Taking a closer look at the local equity market, Malaysia’s FBMKLCI registered a modest gain of 3.7% QoQ, driven primarily by the stellar performance of its top sectors. The financial services sector delivered an impressive return of 10.5% QoQ, attributed to strong loan growth and improving net interest margins. This sector also benefited from foreign investors, who turned net positive in Q3, favouring blue-chip banking stocks. Similarly, the construction sector posted a robust return of 7.6% QoQ, buoyed by growing optimism over the government’s rollout of major infrastructure projects and private sector expansion. The announcement of highly lucrative jobs, particularly for building data centers, further boosted shares of select companies, enhancing overall sentiment within the sector.
In the broader market, the FBM100 Index mirrored the FBMKLCI’s modest increase, returning 1.9% QoQ. Conversely, the FBM Small Cap Index suffered significant losses of -10.0%, driven by a risk-off sentiment. This shift resulted in a clear movement from small caps to large caps, particularly in defensive segments, influenced by external factors and profit-taking.
As we move into the final quarter of 2024, we believe that the local equity market will continue to outperform its regional peers. Ongoing infrastructure and data center investments, coupled with effective domestic policy reforms, are expected to play a significant role. Additionally, the market's performance is likely to be supported by attractive dividend yields, a strengthening MYR, and a rebound in domestic consumption. These combined elements are poised to create a robust and dynamic market outlook for the latter part of the year.
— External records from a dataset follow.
Output of a DFT surrogate for materials that may not exist (not first-principles results)

When hexagonal Co₂SnSb in P6̄m2, no. 187 is calculated with ML-r²SCAN, the fraction of daylight transmitted by a 10-nm-thick film is 32.5 %.

We ran ML-r²SCAN on tetragonal CaZn₂In₁₇Ga₁₂Ir₃ in P4/mmm, no. 123 and found that its fraction of daylight transmitted by a 10-nm-thick film is 13.7 %.

When La3YSe4 in Cmmm is calculated with ML-r²SCAN+rVV10, the fraction of daylight transmitted by a 10-nm-thick film is 72.4 %.

When hexagonal MgTi₂AlZnPd in P6̄m2, no. 187 is calculated with ML-r²SCAN, the fraction of daylight transmitted by a 10-nm-thick film is 23.7 %.

When rhombohedral Ca₂GeIn in R3m, no. 160 is calculated with ML-r²SCAN+rVV10, the fraction of daylight transmitted by a 10-nm-thick film is 28.1 %.

We ran ML-r²SCAN on cubic Ba₈CaSc₂₁Ta₁₄ in I4̄3m, no. 217 and found that its fraction of daylight transmitted by a 10-nm-thick film is 26.3 %.

When Y6CdSn3S2 in C2/m is calculated with ML-r²SCAN, the fraction of daylight transmitted by a 10-nm-thick film is 33.4 %.

When orthorhombic CuPt₂S₄ in Imma, no. 74 is calculated with ML-r²SCAN, the fraction of daylight transmitted by a 10-nm-thick film is 28.1 %.

We ran ML-r²SCAN on orthorhombic GdPdZn in Pnma, no. 62 and found that its fraction of daylight transmitted by a 10-nm-thick film is 30.6 %.

When orthorhombic Na₂B₂₉ in Imm2, no. 44 is calculated with ML-r²SCAN, the fraction of daylight transmitted by a 10-nm-thick film is 72.4 %.

We ran ML-r²SCAN on AlZnAg6Se24 in P6/mmm and found that its fraction of daylight transmitted by a 10-nm-thick film is 42.5 %.

We ran ML-r²SCAN on Co8Ru8OsGa15 in Fm-3m and found that its fraction of daylight transmitted by a 10-nm-thick film is 27.6 %.

When monoclinic Mg₃TaSi₂ in Pc, no. 7 is calculated with ML-r²SCAN, the fraction of daylight transmitted by a 10-nm-thick film is 21.3 %.

We ran ML-r²SCAN on tetragonal SrCaGa in I4mm, no. 107 and found that its fraction of daylight transmitted by a 10-nm-thick film is 51.2 %.

We ran ML-r²SCAN+rVV10 on TaTe3 in C2/m and found that its fraction of daylight transmitted by a 10-nm-thick film is 35.8 %.

When orthorhombic CoNiGeAs in Pmn2₁, no. 31 is calculated with ML-r²SCAN+rVV10, the fraction of daylight transmitted by a 10-nm-thick film is 23.2 %.

We ran ML-r²SCAN on Cu3SiSe2S2 in C2 and found that its fraction of daylight transmitted by a 10-nm-thick film is 85.1 %.

When GdY2S4 in P2/m is calculated with ML-r²SCAN, the fraction of daylight transmitted by a 10-nm-thick film is 90 %.

When tetragonal Sr₂Bi in I4/mmm, no. 139 is calculated with ML-r²SCAN+rVV10, the fraction of daylight transmitted by a 10-nm-thick film is 41.7 %.

We ran ML-r²SCAN on ZrMgAuZn in F-43m and found that its fraction of daylight transmitted by a 10-nm-thick film is 32.4 %.

We ran ML-r²SCAN on trigonal La₃TiO₂ in P3̄m1, no. 164 and found that its fraction of daylight transmitted by a 10-nm-thick film is 31.1 %.

We ran ML-r²SCAN+rVV10 on cubic thorium monotelluride in Fm3̄m, no. 225 and found that its fraction of daylight transmitted by a 10-nm-thick film is 60.7 %.

We ran ML-r²SCAN on Mg2TiGa4 in I4/mmm and found that its fraction of daylight transmitted by a 10-nm-thick film is 16.4 %.

We ran ML-r²SCAN on Mg5PdPt6 in Immm and found that its fraction of daylight transmitted by a 10-nm-thick film is 24.4 %.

Source: Bloomberg, as of 30 September 2024. Past performance is not necessarily indicative of future performance
Fixed income market
The UST experienced a bullish start to the quarter, driven by heightened expectations of faster and larger Fed rate cuts following the release of soft inflation figures and weak labor market data in the US. This resulted in significant yield decreases. The rally extended from early July until mid-September, with bullish momentum peaking when the Fed implemented a higher-than-expected 50 bps cut in the Fed Funds rate. After this cut, bond yields began to rise. Overall, UST yields bull steepened, with the 2-year, 5-year, and 10-year UST yields falling by -111 bps, -82 bps, and -62 bps respectively, closing the quarter at 3.64%, 3.56%, and 3.78%.
In the local market, the movements of the MGS yield curve mirrored those of the UST, albeit to a lesser degree. The 3-year, 5-year, and 10-year MGS yields fell by 20 bps, 15 bps, and 15 bps, ending the quarter at 3.33%, 3.50%, and 3.71% respectively.
Against the backdrop of steady growth and manageable inflation, we expect BNM to maintain the OPR at 3.00% for the remainder of the year. This stable policy rate is likely to anchor local bond yields. However, in the absence of strong local catalysts, the local bond market is expected to be influenced by external factors such as the trajectory and pace of US rate cuts. Additionally, geopolitical tensions and the upcoming US elections are anticipated to heighten market volatility in the coming months. On balance, we hold a neutral to mildly bullish outlook on the Malaysian bond market, driven by positive sentiment from the commencement of the global rate cut cycle and expectations of a stronger MYR, which could attract foreign inflows.